Tricky Integral

• December 19th 2010, 11:44 AM
Chaobunny
Tricky Integral
So I have $\displaystyle \int{\frac{\sqrt{x}}{x+1}\,dx}$

My initial attempts at u substitution failed because I couldn't see any clear derivatives of terms in the numerator or denominator.

I looked at Wolfram Alpha and it says to use $u = \sqrt{x}$ and $du=\frac{1}{2\sqrt{x}}$

But then, I'm not really sure where to go from there. It says to go right to

$\displaystyle \2\int{\frac{u^2}{u^2+1}\,du}$

but I can't figure out how they got that from the u and du.
• December 19th 2010, 11:51 AM
Jhevon
Quote:

Originally Posted by Chaobunny
So I have $\displaystyle \int{\frac{\sqrt{x}}{x+1}\,dx}$

My initial attempts at u substitution failed because I couldn't see any clear derivatives of terms in the numerator or denominator.

I looked at Wolfram Alpha and it says to use $u = \sqrt{x}$ and $du=\frac{1}{2\sqrt{x}}$

But then, I'm not really sure where to go from there. It says to go right to

$\displaystyle \2\int{\frac{u^2}{u^2+1}\,du}$

but I can't figure out how they got that from the u and du.

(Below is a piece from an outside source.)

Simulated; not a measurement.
{"formula": "AgZn15", "space_group": "P-6m2", "property": "optical response and colour of a metal", "method": {"name": "r²SCAN", "program": "dft", "known_error": "In our tests on 21 metals, its reflectance near 633 nm missed the measured one by 4 percentage points in the median, but by 19 to 28 in copper, TiN and AuAl₂, and in an earlier test by 38 in VN."}, "notes": ["The spectrum is that of independent particles, without local fields or spin–orbit coupling. The free electrons' damping isn't calculated, but taken as 0.1 eV. The transitions between bands are smeared by 0.1 eV, and their lifetimes, which would smooth peaks and dips, are left out.", "A reflectance is a flat surface's at normal incidence, and the colour is that of its mirror reflection in daylight. They and ε are means over polarisations. The film is free-standing and has that mean ε, and the sunlight is AM1.5G. The sphere is far smaller than the wavelength, and a value for a range is a mean over photon energy.", "The lowest plasmon is taken as the first energy at which ε₁ rises through zero with an ε₂ under 2, or under 5 if that zero is sharp. The strongest peak of energy loss can lie far higher. Over 8 eV ε₁ often grazes zero, so the plasmon can be many eV wide, and another zero could have counted. Its energy hasn't been tested against measurement."], "values": {"unscreened_plasma_energy_of_free_electrons_eV": 7.31, "least_unscreened_plasma_energy_over_polarisations_eV": 6.97, "polarisation_of_plasmon_and_onset": "along c", "lowest_plasmon_eV": 11.8, "interband_onset_eV": null, "reflectance_percent": {"450 nm": 83, "550 nm": 78, "633 nm": 75, "650 nm": 75}, "permittivity_at_633_nm": {"ε1": -21, "ε2": 50}, "interband_ε2": {"0.5 eV": 108, "0.75 eV": 34, "1 eV": 16, "1.25 eV": 22, "1.5 eV": 54, "2 eV": 48, "3 eV": 13, "5 eV": 1.7}, "plasmonic_quality_−ε1/ε2_at_633_nm": 0.41, "colour_CIELAB": {"L*": 91, "a*": 0, "b*": -4, "C*": 4}, "sunlight_absorbed_by_an_opaque_piece_percent": 22, "daylight_through_a_10_nm_film_percent": 7, "width_of_hyperbolic_range_eV": 0.0, "absorption_of_a_small_sphere_in_water_um2_per_um3": {"400 to 700 nm": 4.8, "700 to 1350 nm": 2.8}, "mean_interband_ε2_from_800_to_2500_nm": 37}, "structure": {"cell": {"a": 5.44, "c": 8.899}, "sites": [["Ag", "1a", 0, 0, 0], ["Zn", "1b", 0, 0, 0.5], ["Zn", "2h", "1/3", "2/3", 0.2506], ["Zn", "3j", 0.5001, 0.4999, 0], ["Zn", "3k", 0.4993, 0.5007, 0.5], ["Zn", "6n", 0.8318, 0.1682, 0.2532]], "relaxed_in": "r²SCAN", "starting_structure": "a calculated one from the Alexandria database"}, "ground_state": {"method": "r²SCAN", "program": "dft", "energy_above_hull_meV_per_atom": 5, "magnetic_order": "none"}, "notes_on_the_results": {"notes": ["The free electrons' plasma energy is 7.31 eV (7.0 across c and 7.9 along c). The plasmon is given for light polarised along c, where the crystal conducts best. With the transitions between bands, the lowest plasmon lies at 11.80 eV, where that polarisation's ε₁ rises through zero and ε₂, with the free electrons' part, is 1.0.", "Up to 8 eV, the mean ε₂ of the transitions between bands has a local peak of 55 at 1.6 eV. For light polarised along c, the ε₂ of the transitions between bands is already over 1 at 0.3 eV, the lowest energy that is looked at, so no onset is given. A clear window, in which it stays under 1 just above the plasmon, is looked for only where the plasmon lies under 5 eV.", "At 633 nm, depending on the polarisation, it reflects 73% across c and 79% along c, a contrast of 6 points.", "Between 0.5 and 5 eV, a small sphere of it in water absorbs with its most prominent peak at 1.14 eV, where its cross-section for each volume is 6.0 μm² per μm³ and ε is −3.3 + 14i for the polarisation that absorbs most. By 5 eV that cross-section has risen further, to 60. The sphere's plasmon needs ε₁ near −3.5 and a small ε₂.", "From 1.16 eV to 1.65 eV, ε₁ is negative for one polarisation and positive for another. But to count as hyperbolic it has to be larger in size than ε₂ in both, and no such range is 0.05 eV wide. Within that stretch it comes nearest at 1.28 eV, where ε is 21 + 27i across c and −38 + 31i along c."]}, "run_times": {"this_property": ["r²SCAN single point with independent-particle optics (16 atoms, 320 k-points, 173 bands, k·p interpolation between the k-points): 4.0 min on 4 vCPUs (Intel Xeon)."]}}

one way (perhaps the easiest way):

$\displaystyle u = \sqrt x$

$\displaystyle \Rightarrow u^2 = x$

$\displaystyle \Rightarrow 2u ~du = dx$

$\displaystyle \int \frac {u}{u^2 + 1} \cdot 2 u~du$

$\displaystyle = 2 \int \frac {u^2}{u^2 + 1}~du$

otherwise, you'd do some voodoo like multiplying the original integral by $\frac {2 \sqrt x}{2 \sqrt x}$, and then make the switch from x to u

I assume you have no trouble taking it from there.
• December 19th 2010, 11:55 AM
Chaobunny
Ah, thank you very much! I never could quite get those u substitutions with the algebraic manipulations.
• December 19th 2010, 01:05 PM
Quote:

Originally Posted by Chaobunny
So I have $\displaystyle \int{\frac{\sqrt{x}}{x+1}\,dx}$

My initial attempts at u substitution failed because I couldn't see any clear derivatives of terms in the numerator or denominator.

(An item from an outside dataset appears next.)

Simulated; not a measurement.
{"formula": "GeSi7", "space_group": "P-43m", "property": "point defect", "of": {"defect": "Ga on Ge's site"}, "method": {"name": "DD-RSH-CAM supercell at one k-point, with the atoms held where r²SCAN left them after a search in PBEsol, and corrected for its size", "program": "VASP 6.6.1, with our DFT code for the band gap and the permittivities, and pydefect 0.10.1 for the correction", "known_error": "Four deep acceptors' levels were 0.4 to 1.2 eV deeper than measured."}, "notes": ["Charges from +1 to −1 were calculated, in a supercell of 48 atoms whose images lie 9.5 Å apart. There, at one mean-value k-point, away from Γ, VASP relaxed seven defect structures with PBEsol, and then, with r²SCAN, the best at each charge that the defect held. A relaxation stops, often at its first step in the second functional, once it is predicted to gain under 4 meV more in the first or 8 meV in the second, and that gain is counted. One that runs out of steps may have up to 50 meV left. The size correction (after Kumagai and Oba) uses a static permittivity of 12.0.", "Only the nearest neighbours are listed, so longer bonds may be left out.", "A shallow level's depth isn't the hybrid's own, since the model takes its mass and permittivity from the study in r²SCAN."], "values": {"host_band_gap_eV": 0.93, "stable_charges": [0, -1], "transition_levels": [{"charges": "0/-1", "above_valence_band_eV": 0.05, "below_conduction_band_eV": 0.89, "kind": "shallow acceptor"}]}, "structure": {"cell": {"a": 5.469}, "sites": [["Ge", "1a", 0, 0, 0], ["Si", "3c", 0, 0.5, 0.5], ["Si", "4e", 0.2525, 0.2525, 0.2525]], "relaxed_in": "r²SCAN", "starting_structure": "a calculated one from the Materials Project"}, "ground_state": {"method": "r²SCAN", "program": "our DFT code", "energy_above_hull_meV_per_atom": 4, "magnetic_order": "none"}, "notes_on_the_results": {"notes": ["VASP then ran DD-RSH-CAM on two of the defect's structures and on the perfect cell, with the atoms held. Those are the states that were stable in r²SCAN or might become so, and the hybrid hasn't tested any other charge. The valence-band top is the perfect cell's highest level, moved by r²SCAN's step from its k-point to the true top, and the gap of 0.9 eV is DD-RSH-CAM's by our DFT code. DD-RSH-CAM's share of exact exchange falls from 100% at short range to 8% at long range, which is the inverse of the crystal's electronic permittivity, and is half way between at 0.4 Å.", "As the Fermi level rises through the gap, the defect's charge goes from 0 to −1. (0/−1) is shallow: no deeper state of its hole was found, and a hydrogen-like model with a calculated band mass of 0.5 free-electron masses binds it by roughly 0.047 eV. No positive state was found to be stable in the gap.", "Counting from the valence-band top, the study from r²SCAN's energies, in HSE06's gap of 1.0 eV, has (0/−1) shallow, about 0.047 eV from the valence-band top by a hydrogen-like model.", "At a charge of −1, it has 4 Si at 2.39 Å, where Ge had 4 Si at 2.39 Å.", "The remaining notes are on the crystal's structure and ground state.", "At its size, the gap in r²SCAN is typically 20 to 40% too narrow, by our tests, and can be under half the real one."]}, "run_times": {"this_property": ["Our DFT code, r²SCAN DFPT permittivity and Born charges with their ground state (8 atoms, 256 k-points, further k-points of its own for the field's response): 35 s on 16 vCPUs (Intel Xeon).", "Our DFT code, RPA@r²SCAN dielectric matrix at one q-point with its ground state (8 atoms, 4 k-points, 682 empty bands, 150 eV screening cutoff): 8 s on 16 vCPUs (AMD EPYC).", "Our DFT code, DD-RSH-CAM single point (8 atoms, 5×5×5 k-mesh): 15 s on 16 vCPUs (AMD EPYC).", "Our DFT code, DD-RSH-CAM's screened stand-in single point with band energies (8 atoms, 5×5×5 k-mesh, bands at 1 k-point): 24 s on 16 vCPUs (AMD EPYC).", "Our DFT code, r²SCAN single point (8 atoms, 54 k-points): 7 s on 4 vCPUs (Intel Xeon Platinum 8259CL).", "Our DFT code, HSE06 single point with band energies (8 atoms, 5×5×5 k-mesh, bands at 1 k-point): 12 s on 16 vCPUs (AMD EPYC).", "Our DFT code, r²SCAN single point with band energies (8 atoms, 108 k-points, bands at 4 k-points): 5 s on 4 vCPUs (AMD EPYC).", "Our DFT code, r²SCAN DFPT Γ-point phonons, permittivity and Born charges with their ground state (8 atoms, 256 k-points, further k-points of its own for the field's response): 77 s on 4 vCPUs (Intel Xeon 6975P-C).", "pydefect, finite-size charge corrections, 8 runs: 2 to 3 s each on 4 vCPUs (AMD EPYC), summing to 17 s.", "Its runs, timed or not, include those on the perfect crystal, and the semilocal search for the defect's structures."]}}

I looked at Wolfram Alpha and it says to use $u = \sqrt{x}$ and $du=\frac{1}{2\sqrt{x}}$

It ought to have given

$\displaystyle\ u=\sqrt{x}\Rightarrow\frac{du}{dx}=\frac{1}{2\sqrt {x}}\Rightarrow\ dx=2\sqrt{x}du=2udu$

Then

$\displaystyle\int{\frac{\sqrt{x}}{x+1}}dx=\int{\fr ac{u}{u^2+1}2u}du=2\int{\frac{u^2}{u^2+1}}du$

Quote:

But then, I'm not really sure where to go from there. It says to go right to

$\displaystyle \2\int{\frac{u^2}{u^2+1}\,du}$

but I can't figure out how they got that from the u and du.
• December 19th 2010, 03:02 PM
Chaobunny
Oh, I forgot to add the 2 in the original post. But my main problem was with the manipulation of the du and dx, which was answered. So thank you both very much. =)